It has been about a month since my wife and I lost our first child in a miscarriage. To be more specific, in the first Trimester. My wife went into the doctor's office in week 9 after a bit of bleeding, and there was no heart beat. It looks like the baby stopped growing at six weeks.
We lost a member of our family. Certainly, the loss is very different from losing my son or my wife. But it is a real loss.
There are many struggles and many thoughts. Some of these thoughts make me feel ashamed of myself, others make me feel angry. But as I seek the Lord, and take some time to process, there are a few things that are clear, and I hope they can be helpful to others some day.
- I must be wary of the impulse to grab for control.
- Not all discipline is punitive
We have wrestled with what kind of discipline this may be. We cannot deny that there has been some pride in our hearts that ought not to have been there. We certainly did expect this pregnancy to be like the last one to some degree. See, there are two reasons to run laps in a sport, and both could be referred to as 'discipline'. One is to grow in conditioning and endurance. Another is because an athlete was disrespectful to the coach and now has to run laps. Sometimes our Father disciplines us in a way that is more akin to the disrespecting. We were just being rebellious and hard-hearted and we know it. Other times, He is disciplining us for endurance. We are never sin-free, but sometimes the hardships He allows are more to train us in righteousness then to punish for rebelliousness. In our case, we have come to believe this is the second kind. We could be wrong, but that is where we believe we have been led. This takes discernment.
- We must resist the temptation to go back to confidence in probability or ourselves; and seek to move toward confidence in Christ.

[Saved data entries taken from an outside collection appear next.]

{"formula": "NaCaYSe3", "sg": "Imm2", "xc": "hybrid DFT (HSE06)", "calculated band gap [eV]": 2.52}
{"formula": "HfSeIBr", "sg": "No. 62", "xc": "r²SCAN+rVV10", "mass density [g/cc]": 6.07, "energy of cohesion [eV/atom]": 4.46}
{"formula": "LiNi3O4", "sg": "No. 139", "xc": "r²SCAN+U", "remark": "the magnetic order is undecided", "net spin moment [μB per atom]": 0.00}
{"formula": "CsAlH5As3O12", "sg": "Cc", "xc": "DFT (r2SCAN)", "E_f [eV/atom]": -1.56}
{"formula": "K3RhGe", "sg": "No. 129", "xc": "DFT (r2SCAN)", "minimum principal-axis plasma energy ħω_p,min [eV]": 2.30, "flat-surface solar absorptance [%]": 50, "plasmonic FOM (−Re ε/Im ε) at 633 nm": 0.36, "optical reflectance for 633 nm light [%]": 41, "T_vis (daylight, 10 nm thick film) [%]": 63, "variation of reflectance R with polarisation at 633 nm [points]": 7}
{"formula": "half-Heusler MgAuSn", "xc": "phonons alone in PBEsol, at 300 K", "electron mean free path λ (300 K) [nm]": 17.0}
{"formula": "KHfSe2", "sg": "R-3m", "xc": "DFT (r2SCAN)", "mass density [g/cc]": 6.24, "decomposition energy ΔEd (compound minus competing phases) [meV/atom]": 31, "energy of cohesion [eV/atom]": 4.54, "DOS at EF [per eV per atom]": 0.39}
{"formula": "Hg24Pb17Se11", "sg": "No. 38", "xc": "DFT (r2SCAN)", "middle plasma frequency divided by the lowest": 14.3}
{"formula": "LiBaAuSbAs", "sg": "No. 129", "xc": "DFT (r2SCAN)", "electrical resistivity at 300 K [uOhm cm]": 43.1}
{"formula": "ErSCl", "sg": "No. 59", "xc": "r²SCAN+rVV10", "volume [Å^3/atom]": 25.7}
{"formula": "Li3(OH)2I", "sg": "No. 59", "xc": "r²SCAN+rVV10", "E_f [eV/atom]": -1.59}
{"formula": "CaHgOCl2", "sg": "No. 12", "xc": "r²SCAN+rVV10", "E_f [eV/atom]": -1.86}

SnNiLu (Pnma, no. 62), partner: MgO(001) / a learned potential, on a structure that it relaxed and DFT didn't / MLIP work of adhesion to MgO(001) (MLIP-relaxed structure, no DFT relaxation): 0.61 J m-2 / wetting ratio W_ad/2γ with MgO(001) (ML potential at its own optimized geometry, not DFT-optimized): 0.21 / MLIP-predicted interfacial energy γ with MgO(001) for a geometry optimized by the MLIP rather than DFT: 2.00 J m-2
ZnAuLa2Ge2 (Pmm2, no. 25), partner: MgO(001), face: (0 0 1) / a learned potential, on a structure that it relaxed and DFT didn't / MLIP work of adhesion to MgO(001) (MLIP-relaxed structure, no DFT relaxation): 0.73 J m-2 / wetting ratio W_ad/2γ with MgO(001) (ML potential at its own optimized geometry, not DFT-optimized): 0.27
First-principles data

[HSEsol] GaAl4N5 (I-4), (100) surface, 13.9 Å film: calculated smallest valence-to-conduction band gap at the same k-point = 2.059 eV
[MACE-MPA-0 (machine-learned potential)] CdHg2SeTe2 (Imm2, orthorhombic): incompressibility = 35 GPa
[PET-OMat-S (machine-learned potential)] CaPtZn2 (R3m, rhombohedral): formation energy per atom = -0.6 eV/atom
[TASK] ScInZnSe3(010) slab (P21/m, monoclinic), d_slab = 7.8 Å: IP = 5.1 eV
[LAK] Ca3TaN3 (Cmcm, orthorhombic), neutral Ar_{i} defect, pure-element reservoirs, 28-atom supercell (remark: doubtful: it includes the strain energy of another functional's geometry): energy of formation = 4.9 eV
[r2SCAN] MgZn2Se2Te(100) slab (Imm2, orthorhombic), d_slab = 8.3 Å: electron affinity (EA) = 3.3 eV
[r2SCAN] Ba3Zr2PbO9 (P-3m1, trigonal): conduction-band effective mass = 0.65 m_0
[rVV10] InTaOBr4 (C2, monoclinic), ultrathin sheet, 4L: cleaving energy = 0.3 J m-2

Within HSE06, CoPb2 (space group C2/m, monoclinic) (remark: doubtful: it relaxed to a cell whose proportions differ from the given one's by over 8%) is found to have a V/N of 24 Å³/atom.
C4N5S3 (space group P-1, triclinic) (at 1 GPa) was studied in r2SCAN+D3(BJ), where its V/N equals 13 Å³/atom. Experimentally, C4N5S3 (P-1) at ambient pressure has a volume of 13.91 Å³/atom (293 K, diffraction).
Within r2SCAN, LiYbO2 (space group R-3m) is found to have a V/N of 11 Å³/atom.
Within PBEsol, AlRhU (space group P-62m, hexagonal) is found to have a V/N of 18 Å³/atom. As measured, it has a volume of 18.79 Å³/atom (diffraction).
Within HISS, Sc2PdCu (space group Fm-3m) is found to have a V/N of 18 Å³/atom.
PdPtSb2Tm2 (space group P-4m2, tetragonal) was studied in r2SCAN, where its V/N equals 23 Å³/atom.
Within r2SCAN+D3(BJ)-ATM, PdAl2 (space group Fm-3m) (at 8 GPa) is found to have a V/N of 16 Å³/atom.
ordered W0.5Mo0.5S0.5Se1.5 (space group P21/m, monoclinic) (at 0.5 GPa) was studied in GFN1-xTB (tight binding) (remark: doubtful: it relaxed to a cell whose proportions differ from the given one's by over 8%), where its V/N equals 19 Å³/atom.
TiPdSi2 (space group P4/mmm) was studied in PBEsol, where its V/N equals 14 Å³/atom.
Within LDA, AlMnNiRh (space group Pmmm, orthorhombic) is found to have a V/N of 12 Å³/atom.
ordered W0.75Mo0.25Mn2 (space group P3m1, trigonal) was studied in OFR2, where its V/N equals 12 Å³/atom.
MoSi2Ti3 (space group Fmm2, orthorhombic) was studied in PBEsol, where its V/N equals 15 Å³/atom.
Sr3TiPbO7 (space group I4mm) was studied in MACE-MPA-0+D3(BJ) (machine-learned potential), where its V/N equals 14 Å³/atom.
Within rev-vdW-DF2, CdPb3Se4 (space group Amm2, orthorhombic) (at 1 GPa) is found to have a V/N of 27 Å³/atom.
Within r2SCAN, InGa3AsP3 (space group Amm2) is found to have a V/N of 22 Å³/atom.
Within r2SCAN, Mg2HgZnSe4 (space group R3m) is found to have a V/N of 26 Å³/atom.
Within rev-vdW-DF2, barium digermanide (space group P6/mmm, hexagonal) is found to have a V/N of 29 Å³/atom. Measurements on BaGe2 (I41/amd) find a volume of 27.76 Å³/atom (diffraction).
Within PBEsol, iron monotelluride (space group P63/mmc, hexagonal) is found to have a V/N of 17 Å³/atom. In the lab, it shows a volume of 17.67 Å³/atom (diffraction).
Within r2SCAN, C2HfV2 (space group R-3m, rhombohedral) (uniaxial strain ε = +3% along [11-20]) is found to have a V/N of 12 Å³/atom.
Fe2Co3Pt (space group P-3m1) (-2.4% uniaxial strain along [0001]) was studied in EAM (force field), where its V/N equals 11 Å³/atom.
Within rVV10, CH3N3O2S (space group P-1, triclinic) (uniaxial strain ε = +2% along [001]) is found to have a V/N of 11 Å³/atom. In experiments on unstrained CH3N3O2S (P-1), the volume is 11.45 Å³/atom (120 K, diffraction).
Within PBEsol, In6PSb5 (space group Pmm2, orthorhombic) is found to have a V/N of 33 Å³/atom.
Within r2SCAN, ordered SnS0.2Te0.8 (space group Imm2, orthorhombic) (+3% biaxial strain parallel to (100)) is found to have a V/N of 33 Å³/atom.
Within PBEsol, monoclinic AlNbO4 (space group C2/m) (+1.5% uniaxial strain along [010]) is found to have a V/N of 12 Å³/atom.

r²SCAN run on diamond-cubic Ge, magnesium at a substitutional site, q = -2 finished: Mg self-force constant (same in all directions) = 8.5 eV/Å²
PBEsol run on zinc-blende Ge₀.₅Si₀.₅, substitutional magnesium impurity at the silicon site, ordered structure, -2 charge state finished: Mg self-force constant (same in all directions) = 8.1 eV/Å²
{"formula": "GeAs3S6", "sg": "R3", "xc": "rev-vdW-DF2", "formation energy [eV/atom]": -0.13}
{"formula": "ZnBeO2", "sg": "I-42d", "xc": "r2SCANh", "formation energy [eV/atom]": -2.29}
{"formula": "NaSrHfSbO6", "sg": "F-43m", "xc": "r²SCAN", "formation energy [eV/atom]": -2.72}
{"formula": "CuIn2AsTe2", "sg": "I-4m2", "xc": "r²SCAN", "formation energy [eV/atom]": -0.37}
{"formula": "Pb2(BO3)Br", "sg": "P321", "xc": "r²SCAN", "formation energy [eV/atom]": -1.79}
{"formula": "Li3Al2", "sg": "R-3m", "xc": "optB86b-vdW", "formation energy [eV/atom]": -0.20}
{"formula": "Al17O21N3", "sg": "P1", "xc": "r2SCANh", "formation energy [eV/atom]": -3.04}
{"formula": "MgOsF6", "sg": "R-3", "xc": "r²SCAN", "formation energy [eV/atom]": -2.60}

We are feeling really intensely the fear of losing our next child now. The fear where there was no fear before. The temptation is to get back to the lack of fear as quickly as possible, as if the absence of fear is always good. But it is not good if we are confident and fearless because we are trusting in probability or an idol.

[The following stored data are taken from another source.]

| Crystal | Symmetry | System | Method | Remark | Result |
|---|---|---|---|---|---|
| PdV | - | (001) slab, about 12 Å thick, with Ag for the outermost Pd | vdW-DF-cx | - | theoretical band gap 0.00 eV |
| Cd₄S₄TeZn(100) | I4̄m2 | 8.3 Å film | LDA | - | VBM depth below vacuum 5.33 eV |
| Al₂As₃Ga(100) | Pmn2₁ | 12.1 Å film | PBEsol+D3(BJ) | doubtful: it includes the strain energy of another functional's geometry | surface energy per unit area 1.04 J m⁻² |
| Al₃IrPd₂Y₃ | P31m | neutral Y antisite on the Al site (Y_Al), 27-atom cell | r2SCAN | - | mean outward relaxation of the nearest neighbours around the defect 0.076 Å; largest displacement of a host atom 0.175 Å |
| diamond cubic Si | - | substitutional Re atom (Re_Si), 1 in 32 | r2SCAN | - | M_tot per cell 1.001 Bohr magnetons; largest on-site spin moment 0.771 Bohr magnetons |
| AuBi₂Ca(100) | P4/nmm | 11.7 Å film | HSE06 | - | theoretical band gap 0.00 eV |
| BrOSc | - | neutral Br vacancy defect (Vac_Br) in a sheet, 24-atom cell | PBEsol | - | out-of-plane distance between the outermost atoms 5.796 Å; mean outward relaxation of the nearest neighbours around the defect 0.034 Å; largest displacement of a host atom 0.121 Å |
| BaPbHf2O6 | Pmm2 | N substituting for O (site 4 of 4), 8.33% N | HSEsol | - | theoretical maximum bandgap in the neighbourhood of the Fermi energy 1.852 eV; theoretical occupied-unoccupied gap 0.792 eV; M_tot per cell 1 Bohr magnetons; largest on-site spin moment 0.536 Bohr magnetons |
According to r2SCAN-D4//ωB97X-D3(BJ), the electron-induced heterolysis SiH2(OH)2 → SiH2(OH)⁺ + OH⁻ in the gas phase (remark: not checked against measurements) has a minimum energy thermochemically required for the reaction at 0 K of 11.21 eV.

Calculated properties

| Compound | Theory | Remark | Thermopower at 300 K [μV/K] |
|---|---|---|---|
| TiAl amorphous alloy | r²SCAN | a learned potential made the glass; some cells are partly ordered; not converged | 0.9 |
| AlYNi amorphous alloy (atomic ratio Al:Y:Ni = 75:13.3:11.7) | r²SCAN | a learned potential made the glass; not converged | -0.1 |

Simulation summary

According to HSE06 hybrid DFT, Pa2N3H [No. 12] has a computed minimum direct band gap of 2.68 eV, a computed energy gap including spin-orbit interaction of 2.38 eV and a computed smallest direct gap including spin–orbit coupling (SOC) of 2.63 eV.

At the HSE06 hybrid DFT level, NaMg2RhH8 [No. 164] shows a computed minimum direct band gap of 3.72 eV and a computed energy gap including spin-orbit interaction of 2.77 eV.

At the HSE06 hybrid DFT level, MnVF6 [No. 2] shows a computed minimum direct band gap of 2.45 eV.

At the HSE06 hybrid DFT level, RbLiHgTe2 [No. 119] shows a computed minimum direct band gap of 1.39 eV, a computed energy gap including spin-orbit interaction of 1.16 eV and a computed smallest direct gap including spin–orbit coupling (SOC) of 1.16 eV.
Task: estimate the r²SCAN result for Y3AsSe3 (space group I4132).
Answer: bulk modulus B 53 GPa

For example, what do we tell ourselves when the fear that we may not have any more children comes up? Do we say, ‘that is very unlikely. Look at our family history! Look at our health! There is no point in worrying about that’. Those thoughts betray where our confidence truly lies: in probability. Very pragmatic. How is that trusting God? Or, God forbid, we might say, ‘Okay God, You win. We needed that correction. We were getting proud. But we’re good now. You can give us more children’. That is trust in self. In self-righteousness. So where do we go? What are the sorts of thoughts that indicate a heart that is comforted by God, and not by these replacement gods?
They sound like this: ‘We don’t know what will happen, and there is nothing to guarantee that we will continue to have children or if we will have miscarriage after miscarriage from now on. But this is what we do know: God is good. So good. He loves us. He is completely in control. We are His servants, and He commands us not to be anxious about tomorrow.”

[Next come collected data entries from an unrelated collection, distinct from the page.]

Calculations on InSc<sub>2</sub>N<sub>3</sub>(010) surface (Pmmn, no. 59) (9.1 Å film) with r2SCAN+D3(BJ)+SOC yield an ionization energy of 4.00 eV.
Calculations on SnZrO<sub>4</sub>(100) surface (I-4m2, no. 119) (5.9 Å film) with r2SCAN yield an ionization energy of 6.58 eV.
Calculations on ordered Sc<sub>0.5</sub>Al<sub>0.5</sub>N(11-20) surface (P3m1, no. 156) (5.0 Å film) with optB88-vdW yield an ionization energy of 4.28 eV.
Calculations on an ultrathin sheet of Au<sub>2</sub>SnF<sub>8</sub> with HSE12s yield an ionization energy of 10.71 eV.
Calculations on LuNaSe<sub>2</sub>(11-20) surface (R-3m, no. 166) (8.0 Å film) with r2SCAN yield an ionization energy of 5.23 eV.
Calculations on ordered PbS<sub>0.5</sub>Se<sub>0.5</sub>(100) surface (P4/nmm, no. 129) (13.0 Å film) with PBEsol yield an ionization energy of 4.55 eV.
Calculations on HfMgAs<sub>2</sub>(11-20) surface (R3m, no. 160) (7.6 Å film) with HSE06 yield an ionization energy of 4.54 eV.
With SCAN+rVV10, we obtain for the (11-20) facet of RbLaS2 (R-3m) (t_film = 8.5 Å) an ionization energy of 4.57 eV.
Simulation summary

[r2SCAN] thiospinel CuCr4FeS8: total magnetic moment per atom = 0.50 μB/atom [lab value: Fe0.5Cu0.5Cr2S4 (alloy, F-43m): saturation moment per atom 0.4571 μB (4 K, SQUID magnetometry)]
[LDA (VWN)] MnFePt2 [I-4m2]: total magnetic moment per atom = 0.12 μB/atom
[PBEsol] cubic Fe3Ni [Pm-3m], on the lattice of Fe3Pt: total magnetic moment per atom = 2.19 μB/atom
[PBE] CaCu5-type lanthanum pentanickel: total magnetic moment per atom = 0.22 μB/atom
[SCAN] Cs2MnTe2 [Ibam], -4.5% uniaxial strain along [010]: total magnetic moment per atom = 1.00 μB/atom
[RPBE] tetragonal Ti3VO8 [P-4m2], at 7.5 GPa: total magnetic moment per atom = 0.08 μB/atom
[PBEsol] tetragonal RuWO5 [I4mm], at 1.5 GPa: total magnetic moment per atom = 0.11 μB/atom
[PBE] Zr2FeIr5B2 [P4/mbm]: total magnetic moment per atom = 0.36 μB/atom
[PBE] rhombohedral bismuth iron oxide [R3c], at 5 GPa: total magnetic moment per atom = 0.00 μB/atom [lab value: BiFeO3 (perovskite): saturation moment per atom 0.01 μB (in a saturating field, 5 K, weak ferromagnetism of canted antiferromagnet, epitaxial film, SQUID magnetometry)]
[PBE+D3(BJ)] VPt2Se4Te2 [P-3m1], at 2 GPa: total magnetic moment per atom = 0.17 μB/atom
[LDA] monoclinic FeCo2NiB4 [Pm], at 4 GPa: total magnetic moment per atom = 0.00 μB/atom
[r2SCAN] ilmenite-type manganese metastannate (remark: not the ground state): total magnetic moment per atom = 1.00 μB/atom
[PBE] monoclinic V3Mn3Sn2 [Pm] (remark: doubtful): total magnetic moment per atom = 0.58 μB/atom
[RPBE] B2 CoHf [Pm-3m]: total magnetic moment per atom = 0.45 μB/atom
[revPBE] tetragonal MnFe6Co [P4/mmm], P4/mmm order with 100% unlike pairs: total magnetic moment per atom = 2.10 μB/atom
[PBEsol] orthorhombic Fe3Co3Ni2 [Pmmm], at 2 GPa: total magnetic moment per atom = 1.66 μB/atom
[LAK] cubic Sr2RuBiO6 [Fm-3m] (remark: not the ground state): total magnetic moment per atom = 0.30 μB/atom
[PBE] tetragonal Cr4Ag5In [P4/mmm]: total magnetic moment per atom = 0.00 μB/atom
[r2SCAN] MgFeClBr3, sheet, +4% uniaxial strain in its plane, at right angles to a shortest lattice vector: total magnetic moment per atom = 0.67 μB/atom
[LDA] tetragonal CoCuInAl [P4mm]: total magnetic moment per atom = 0.08 μB/atom
[WC] tetragonal ordered Ni3Ga0.5Al0.5 [P4/mmm], at 3 GPa: total magnetic moment per atom = 0.16 μB/atom
[LDA (VWN)] tetragonal MnFe2Co9 [P4/mmm]: total magnetic moment per atom = 1.60 μB/atom
[PBE] orthorhombic Re11MnC4 [Amm2]: total magnetic moment per atom = 0.00 μB/atom
[PBEsol] V2CrTa3C6 [C2/m]: total magnetic moment per atom = 0.11 μB/atom
[LDA] HfMn6Sn6 [P6/mmm], spins ferromagnetic: total magnetic moment per atom = 0.98 μB/atom
[PBE+D3(BJ)] monoclinic Li2CuF4 [P21/c]: total magnetic moment per atom = 0.14 μB/atom
[PBEsol] Fe [Im-3m], started as bcc: total magnetic moment per atom = 2.20 μB/atom [lab value: saturation moment per atom 2.2 μB (bcc)]
[PBEsol] orthorhombic La2CoO4 [Cmmm] (remark: not the ground state): total magnetic moment per atom = 0.00 μB/atom
[PBE] orthorhombic Sr3Ni2O5 [Immm]: total magnetic moment per atom = 0.07 μB/atom
[PBE] monoclinic La3Re2O10 [C2/m], -2.25% biaxial strain in the (001) plane, other dimensions held: total magnetic moment per atom = 0.04 μB/atom
[r2SCAN] tetragonal Li3CrF6 [P-4n2]: total magnetic moment per atom = 0.30 μB/atom
[rev-vdW-DF2] tetragonal MgFe3Se4 [P-4m2], spins alternating (110) planes: total magnetic moment per atom = 0.00 μB/atom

These are truths from His Word that we know beyond a shadow of a doubt. We must turn our minds toward these truths. But even then, we have so little control. We cannot cause these truths to do anything in our hearts. Better men and women than me have read and considered the truth of God’s Word and remained unmoved by it. We need the Holy Spirit to apply the truth of God to our hearts. To open our hearts to the comfort and strength that is in them.
I could keep going in listing all the ways we need the Lord to make this happen, to apply any part of these lessons. For example, will we even be aware of what we are doing when we start to cling to probability or idolatry for comfort? Will we even find the motivation to reject that, or will we just give in because it is too hard? It is all up to the Lord. All of it.
So, even as we have learned some things, we are in the same place that we always have been: in complete dependance on God.